Mittwoch, 13. Juli 2016

Review: A Court of Thorns and Roses by Sarah J. Maas

“Be glad of your human heart, Feyre. Pity those who don't feel anything at all.”

“Don't feel bad for one moment about doing what brings you joy.”

When nineteen-year-old huntress Feyre kills a wolf in the woods, a beast-like creature arrives to demand retribution for it. Dragged to a treacherous magical land she only knows about from legends, Feyre discovers that her captor is not an animal, but Tamlin—one of the lethal, immortal faeries who once ruled their world.
As she dwells on his estate, her feelings for Tamlin transform from icy hostility into a fiery passion that burns through every lie and warning she's been told about the beautiful, dangerous world of the Fae. But an ancient, wicked shadow grows over the faerie lands, and Feyre must find a way to stop it... or doom Tamlin—and his world—forever.

My opinion:
Alright, brace yourselves, I've got a lot to say about this one.

It is undeniable that this book has gotten a lot of hype over the past year, and people either loved it, or hated it. However, I feel like I am somewhere in between.

The main problem I had with this book was the writing. Some sentences just seemed so strange, so out of place, that I could sometimes just shake my head at some phrases. Thoughts and sentences were linked in a weird and confusing way, which was the reason why I had to read a few phrases several times, which really annoyed me.
Connected to the writing is probably also the fact that I hated the main character, Feyre. She acted before she thought about her actions, and sometimes as a reader I didn't even know why she did a certain thing, because it was explained a few sentences afterwards, not before the action, which would make more sense. In general, Feyre acted kind of stupidly throughout the whole novel. Some of her decisions just made me roll my eyes, because she makes the same damn mistakes like every other YA heroine ever. It is boring and annoying to see the same mistakes repeated over and over again. Maybe it's because I already read so many YA books that some things didn't come as a shock to me at all. I knew things pages before Feyre found out about it, which made the reading-experience a bit ... dull? Boring? I knew things are going to come to a nice and quite satisfying close, and thus I didn't really fear for anyone’s life in this book, which again, was pretty tedious.
In general, not a lot of things happen in this book. In the first 300 pages practically NOTHING note-worthy happens, nothing at all. Luckily, then the pace picks up a bit, and the last 100 pages were actually really enjoyable. It took me days to read the first few hundred pages, but only hours to finish the book in the end then, which is usually a good sign.
Overall, there were a lot of parts in the book that reminded me of other series, which already had bothered me in Red Queen, so I wasn't too happy to see things repeated AGAIN.
But the main thing that bothered me was that Feyre knew things she couldn't even possibly have found out before at any point in the story. She just KNEW certain things, because it was easy and convenient for the plot. Nobody mentioned it to her, and in this whole new world ( ;) ) you might think she was a bit confused, but no, she was totally fine with everything, and knew everything immediately. Another thing that ties into that, was the fact that there were characters, who only were given a voice when they were necessary for the plot ... *cough* Alis *cough*. At least give her some nice lines, please? Thank You. The main character didn't find main backstories or parts of the plot out on her own, but it rather was conventiently told to her by a huge monologue from another character. This was, again, better in the last portion of the book, where Feyre actually DID something to save her life.

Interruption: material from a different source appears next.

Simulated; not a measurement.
{"formula": "TlHBr2", "space_group": "I4/mcm", "property": "relaxed structure and formation energy", "method": {"name": "r²SCAN+rVV10", "program": "our DFT code"}, "notes": ["A learned potential took the relaxation's first steps, and DFT finished it. No distortion of lower symmetry was looked for, except any that an order of spins or orbitals brings, so the crystal may be unstable against one.", "The values with spin–orbit coupling rest on a further run, with no atom moved. All the others leave it out. In our tests on six compounds, our DFT code and VASP differed by 0.01 eV per atom on average in the coupling's effect on the formation energy.", "The hull is built from a list of measured and predicted phases of these elements, in the same method. Most of those were relaxed by a learned potential and then loosely by DFT, which in a few left the potential's cell as it was.", "Without spin–orbit coupling, which lowers free atoms of Tl, Pb, Bi and Po, the cohesive energy is too high.", "The formation energy leaves out zero-point energy, which matters with so much hydrogen.", "The formation energy is relative to hcp Tl, H₂ molecules and solid Br₂.", "Our list of phases has no other structure of this formula, so none was compared.", "Without spin–orbit coupling, the gap in r²SCAN+rVV10 of a halide of Tl or Pb is typically about 10% too narrow.", "With spin–orbit coupling a gap in r²SCAN+rVV10 is usually too narrow, so it needn't be nearer the real one than the gap without."], "structure": {"cell": {"a": 7.434, "c": 7.763}, "sites": [["Tl", "4a", 0, 0, 0.25], ["H", "4d", 0, 0.5, 0], ["Br", "8h", 0.1617, 0.6617, 0]], "relaxed_in": "r²SCAN+rVV10", "before_relaxation": {"source": "a calculated one, made by putting other elements into a structure from the Materials Project or the Crystallography Open Database and relaxing it with the learned potential PET-OMat", "space_group": "I4/mcm", "cell": {"a": 7.523, "c": 8.405}, "sites": [["Tl", "4a", 0, 0, 0.25], ["H", "4d", 0, 0.5, 0], ["Br", "8h", 0.161, 0.661, 0]]}}, "values": {"formation_energy_eV_per_atom": -0.617, "energy_above_hull_meV_per_atom": 0, "cohesive_energy_eV_per_atom": 2.53, "band_gap_eV": 2.41, "gap_is_direct": true, "least_direct_gap_eV": 2.41, "density_g_per_cm3": 5.65, "volume_Å3_per_atom": 26.81, "magnetic_order": "none", "formation_energy_with_spin_orbit_eV_per_atom": -0.571, "band_gap_with_spin_orbit_eV": 2.15, "least_direct_gap_with_spin_orbit_eV": 2.15, "dimensions_of_bonding": 3, "is_polar": false, "nearest_neighbours_Å": {"H–Br": 1.7, "Tl–Br": 3.4}, "neighbours": {"Tl": "8 Br at 3.40 Å [TlBr₈ square antiprism]", "H": "2 Br at 1.70 Å (180° apart)", "Br": "1 H at 1.70 Å and 4 Tl at 3.40 Å"}, "shortest_distances_of_other_pairs_Å": {"Tl–Tl": 3.88}, "lowest_mixture_of_other_formulas": [{"formula": "HBr", "space_group": "Cmc2_1", "share_of_atoms": 0.5, "formation_energy_eV_per_atom": -0.264, "structure_is_from": "the Materials Project"}, {"formula": "TlBr", "space_group": "Pm-3m", "share_of_atoms": 0.5, "formation_energy_eV_per_atom": -0.954, "structure_is_from": "the Materials Project"}], "energy_above_that_mixture_meV_per_atom": -8}, "notes_on_the_results": {"notes": ["Through its 8 Br, Tl shares faces with 2 Tl, edges with 4 Tl, and corners with 8 Tl.", "The relaxed crystal is itself among the listed phases, one from Alexandria.", "No moments survive from a start with parallel spins.", "The band gap is direct, at the zone-boundary point k = (0, 0, 1). Here k is in the reciprocal axes of the conventional cell."], "on_the_method": {"known_error": "On compounds with a large volume per atom in our tests, it missed measured formation enthalpies by 0.06 eV per atom and volumes by 1.7% on average. Its competing phases and elements may have used any of our builds. Put on one zero, their energies agreed within 0.13 meV per atom in nine of ten, but about one magnetic run in fifty ended in another state."}}, "run_times": {"relaxation_and_ground_state": ["The learned potential PET-MAD, first guess at the structure, which DFT may not use (8 atoms): 12 s on 4 vCPUs (AMD EPYC).", "Our DFT code, r²SCAN+rVV10 single point, 2 runs (8 atoms): 5 s (3×3×3 k-mesh) and 7 s (45 k-points, spin-polarised) on 4 vCPUs.", "Our DFT code, r²SCAN+rVV10 relaxation (8 atoms, 45 k-points, 6 steps): 8 s on 4 vCPUs (AMD EPYC).", "Our DFT code, r²SCAN+rVV10 relaxation (8 atoms, 192 k-points, 3 steps): 3 s on 16 vCPUs (AMD EPYC).", "Our DFT code, r²SCAN+rVV10 single point with band energies, 2 runs (8 atoms, 45 k-points): 3 s (bands at 3 k-points) and 5 s (bands at 36 k-points) on 4 vCPUs (AMD EPYC).", "Our DFT code, r²SCAN+rVV10+SOC single point with band energies (8 atoms, 3×3×3 k-mesh, bands at 8 k-points): 5 s on 4 vCPUs (AMD EPYC).", "Our DFT code, r²SCAN+rVV10+SOC single point with band energies (8 atoms, 3×3×3 k-mesh, with a search for the band edges over many further k-points): 6 s on 16 vCPUs (Intel Xeon).", "Together these used 5.4 vCPU-minutes."]}}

Now that all might sound really bad, which partly it really was, but there were also really good and enjoyable things about this book.
Despite all the things I did not like about this book, it still was stuck in my head after I put it down. I was invested in the world, I even had fanfiction ideas, and that usually only happens with REALLY good books, so this was a good sign!
Secondly, Lucien. Ohh, Lucien. Praise the Lord for Lucien, the only real reason I wanted to finish this book. He is pretty much the only character I care about, the only one I think about, even when the book came to a close. He is exactly that one type of sarcastic, snarky character I like, with a hard past and some daddy-issues thrown in. Lovely. I expect to see more of him in the second book. But hey, how about a separate book, only about Lucien? Sarah? PLEASE?
The next thing I did enjoy was how the Beauty and the Beast theme was woven into the story; this aspect gives the book a nice and interesting twist. Although, can you really call Tamilin a BEAST, with such a great face, such a great body, such a great EVERYTHING? Actually not, but alright.

I heard that a lot of people who didn't like the first book as much LOVE the second one, so I will definitely read that one too. In fact, I already ordered it. And I also have to see what happens to Lucien, right?
I wanted to love this book, I really wanted to, but oh my, the bad points outweigh the good ones. I am hopeful for the second on though! Please let it be good!